Soccer's 45-Minute Conundrum
Then, along comes soccer. The world’s most popular sport operates on a completely different principle: continuous flow. A soccer match consists of two 45-minute halves where the clock runs nonstop, pausing only for significant injuries or, in the modern era, VAR reviews. The only guaranteed break is the 15-minute halftime. For a U.S. broadcaster, this is terrifying. A 45-minute stretch of uninterrupted programming leaves no traditional windows to run the ads that pay the bills. Cutting away from live play for a commercial is unthinkable for retaining viewers, as a game-changing goal could happen at any second. This structural incompatibility means that a Premier League or World Cup match, despite drawing millions of passionate fans, offers a fraction of the ad inventory of a similarly rated football or basketball game. This forces networks to get creative or risk losing a fortune on their investment.
The Scramble for Solutions
Faced with this challenge, U.S. broadcasters have developed a series of workarounds. The most common is the “side-by-side” or picture-in-picture commercial. During a lull in the action, the game feed shrinks into a corner of the screen while an ad plays in a larger window. The audio is typically from the ad, but viewers can still see the match.
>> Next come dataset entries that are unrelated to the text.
[scalar-relativistic r2SCAN] Sn–Pb pair (neutral atoms, isolated), lowest-lying state found, taken as positive with the positive pole at Pb: net electric dipole at a pair distance of 0.9 Å = 0.60 D, net electric dipole at a pair distance of 1 Å = -1.41 D, net electric dipole at a pair distance of 1.1 Å = -0.44 D, net electric dipole at a pair distance of 1.2 Å = -0.02 D, net electric dipole at a pair distance of 1.3 Å = 0.16 D, net electric dipole at a pair distance of 1.4 Å = 0.23 D
[ωB97M-V/C-PCM//B3LYP-D4] splitting of the silicon–nitrogen bond of SiF2-NH in the SiF2NH(SiH2NH)2 ring, a molecular model of silicon nitride, on reaction with HF in water, 1 M etchant, 3 more waters treated explicitly, associative channel (remark: this method missed its lab check): relative free energy ΔG of the adduct INT3 at 25 °C with the separated reactants as reference = -5.7 kJ/mol, Gibbs free energy change at 25 °C on going from the separated reactants to transition state 4 (breaking of the Si-N bond) = 4.3 kJ/mol, ΔG of the product complex vs. separated reactants (25 °C) = -63.5 kJ/mol
[r2SCAN+rVV10] amorphous Al2O3 film surface with an areal OH density of 7.2/nm², reaction O-H* + MoCp2H2 → O-MoH2(C5H5)* + CpH (MoCp2H2 = bis(cyclopentadienyl)dihydridomolybdenum) at a full inhibitor layer of acetylacetone (enol) (bound by Hacac + OH* → C5H7O2* + H2O; 3.6 per nm²), less one molecule per cell,, surface cell area 1.11 nm² (remark: not checked against measurements; one patch of a glass that a learned potential made; the slab has a lower form): energy of the adsorbed products relative to the separated reactants = 1.85 eV
[PBEsol ΔSCF on r2SCAN geometries] diamond cubic Si (Fd-3m), O–H complex (O_i–H_i), charge -1, atom: Si with 1 H at 1.63 Å, 1 O at 1.68 Å and 3 Si at 2.33 Å, 1.6 Å from the defect (remark: such values missed their lab check; one k-point can split like atoms by about 0.3 eV; the frozen core may make Si's shifts 10 to 20% too large; it gave Si-H's shift the wrong sign): ΔEB(Si 2p) relative to the perfect crystal = -0.36 eV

First-principles data

Compound  Space group  System  Functional  Result
ScAlO3  R32  under biaxial strain of +0.75% in the (11-20) plane  PBEsol  strain perpendicular to the (11-20) plane -0.585 %
WMo3S8  P-6m2  uniaxially strained by -1.5% along [11-20]  PBE+D3(BJ)  lattice parameter along the a axis 3.145 Å; length of lattice vector c 24.21 Å; ρ 5.884 g/cm³; avg. NN distance rNN 2.394 Å; distance from molybdenum to the closest atom in its first coordination shell 2.392 Å; d_max from Mo to its first coordination shell 2.404 Å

Calculated properties

LDA gives SnSe5 in C2/m a calculated energy band gap of 0.3 eV.

When bulk MoIr (Pmma) is measured, the band gap is 0 eV (a metal, no gap). LDA predicts that MoIr(110) in P4/mmm, tetragonal (5.8 Å film) has a calculated energy band gap of 0.0 eV.

PBEsol gives RbNbCl6(11-20) in R-3, rhombohedral (9.4 Å film) a calculated energy band gap of 2.3 eV.

r2SCAN predicts that Ga2AlIn3N6 in P1, triclinic has a calculated energy band gap of 1.0 eV.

It’s a compromise—advertisers get their airtime without a complete interruption, and fans don’t miss any action. Networks also heavily “front-load” and “back-load” their ad inventory, packing commercials into the pre-game, halftime, and post-game shows. You’ll also see a rise in on-screen digital graphics and sponsored segments, like a “Toyota Halftime Report” or a corner kick brought to you by a home improvement store. These aren’t as valuable as a full 30-second spot, but they help recoup some of the lost revenue from the lack of traditional breaks.
Streaming Changes the Game
The rise of streaming is rewriting the rules yet again. Apple TV+’s landmark deal for MLS Season Pass represents a seismic shift. Because Apple's primary goal is selling subscriptions, not ad slots, it can present matches completely ad-free during play. The revenue comes directly from the viewer, sidestepping the commercial break problem entirely. This subscription-first model aligns perfectly with soccer's continuous nature. While traditional networks like Fox and NBC still rely on ads for their World Cup and Premier League coverage, Apple's approach proves there’s another way. It creates a new kind of pressure: can the old-school ad model compete with a cleaner, uninterrupted viewing experience that many soccer purists prefer? This might force traditional broadcasters to further innovate their ad-delivery systems to keep pace and justify their broadcast deals.